I finally finished watching HBO’s magnificent Rome today. With only 12 episodes in the entire season, I’m amazed it took me this long to finish watching all of them, but it’s the sort of series that you want to stretch out for as long as possible. Every episode is an intricate kaleidoscope of Rome during the time of Julius Caesar’s ascension, and it’s quite easily the best of HBO’s original programming.
I can’t rave enough about this series, but I should mention that the version prepared for HBO Asia censors a couple of the scenes that give Rome so much of its attitude. For example, in one of its opening sequences, a wealthy Roman couple is shown having sex in their bedroom. Standing a few feet away, slaves are fanning them to keep them comfortable. It’s bits like this that gives Rome its street cred, and is what makes it so convincing.
One of the things I’ve found most fascinating about the series is the way its opening credits uses roman graffiti as its centerpiece, because it plays a fairly important part in the show. The vandalism on the walls and posts of Rome were like the blogs we have today: they were the means by which ordinary people voiced their opinions on what was happening in their country. On one occasion, Caesar tries to send one of his senators, Brutus, away from Rome because the graffiti on the walls depict Brutus stabbing him in the back. On another, vandalism depicting Caesar’s extramarital affairs set off a chain reaction of betraval and revenge that ultimately ends in his assassination.

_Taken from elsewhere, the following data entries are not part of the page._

wurtzite-structure Al0.75Sc0.25N with 12.5% of its cation sites occupied by B, zero pressure, single Al30Sc12B6N48 SQS realization, uniform (no nucleation or domain walls) switching through the layered hexagonal structure
functional: r2SCAN+rVV10
spontaneous polarization (half the charge switched along c): 114.6 μC/cm²
mean travel of the anions relative to the cations: 1.016 Å
effective charge of an anion over its travel: -3.03 e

Simulation summary

Within DFT-PBEsol, Hf₂ZrTiO₈ (space group P4̄2m) (remark: doubtful: the cell and its end members may not have kept one structure) is found to have an energy relative to the composition-weighted average of HfZrO₄ and HfTiO₄ in their Pban forms of -8.059 meV atom⁻¹.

DFT results

compound; symmetry; experiment; theory; bulk modulus [GPa]
tetragonal LaReOsSi₂; #119; -; r²SCAN; 133
CuBe3AlO5; P63mc; -; r²SCAN+U; 208
trigonal Li₃Hf₂ZrIr₃Si₃; #156; -; r²SCAN; 174
orthorhombic CoPd₅; #65; -; r²SCAN; 180
orthorhombic HgZnBeTe₃; #31; -; r²SCAN+rVV10; 51
Ti3Ta2V4C6; C2/m; -; r²SCAN; 241
rhombohedral LiMnTa₂O₆; #146; -; r²SCAN; 161
Ti10Ge5N18; Cm; -; r²SCAN; 202
orthorhombic Sc₄Se₂S; #65; -; r²SCAN; 78
tetragonal ordered Ga₀.₈Al₀.₂N; #82; -; r²SCAN+rVV10; 203
monoclinic KGa₃Cl₈; #13; -; r²SCAN+rVV10; 16
CuAsSe; Pbcn; -; r²SCAN+rVV10; 72
RbReO4; Pbcn; RbReO4 (I41/a): bulk modulus = 19.5 GPa (synchrotron powder XRD in a diamond-anvil cell); r²SCAN; 17
cubic HgS; #214; HgS (cinnabar, P3121): bulk modulus = 19.4 GPa (diamond-anvil powder XRD); r²SCAN+rVV10; 32
monoclinic Na₄LiCu₅O₆F₂; #11; -; r²SCAN; 49
monoclinic CdInO(OH)₂F; #8; -; r²SCAN+rVV10; 80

But what really gives this series its soul is the fact that it’s written from the point-of-view of two foot soliders, Lucius Vorenus and Titus Pullo, whose many (mis)adventures are wonderfully interwoven with the bigger picture of Caesar and his bid for power. It’s through them that we become acquainted with the more underprivileged side of roman life and the fascinating little details like street-gangs and court”room”s and slave labor.
That said, my favorite character is of course, the ever-conflicted Brutus, who you probably know was the senator who planned Caesar’s assassination. What’s great about Brutus is that he knows that Caesar is a tyrant, but he feels a certain amount of loyalty toward him because of their long friendship. When he eventually makes up his mind that Caesar’s death was for the good of Rome, he becomes angry when his co-conspirators suggest poison or taking Caesar’s life while he slept. He says, “It must be done honorably. In daylight, on the senate floor, with our own hand. With my hand.”
At the Senate, Caesar is struck down and stabbed while Brutus watches. The look on his face is just classic: he loathes the task that has been set to him. Unlike Shakespeare’s version of the assassination, Caesar does not, in fact, say “Et tu, Brutus?” when he finally sees who is behind the plot though. By this time, he is so overcome by his wounds that all he can do is try to weakly pull his robe over his face as he bleeds to death on the floor of the Senate.
Check out Rome if you can. I’ve seen DVDs collecting the first season already, and the second season isn’t slated for release until sometime in 2007 so you have lots of time to catch up.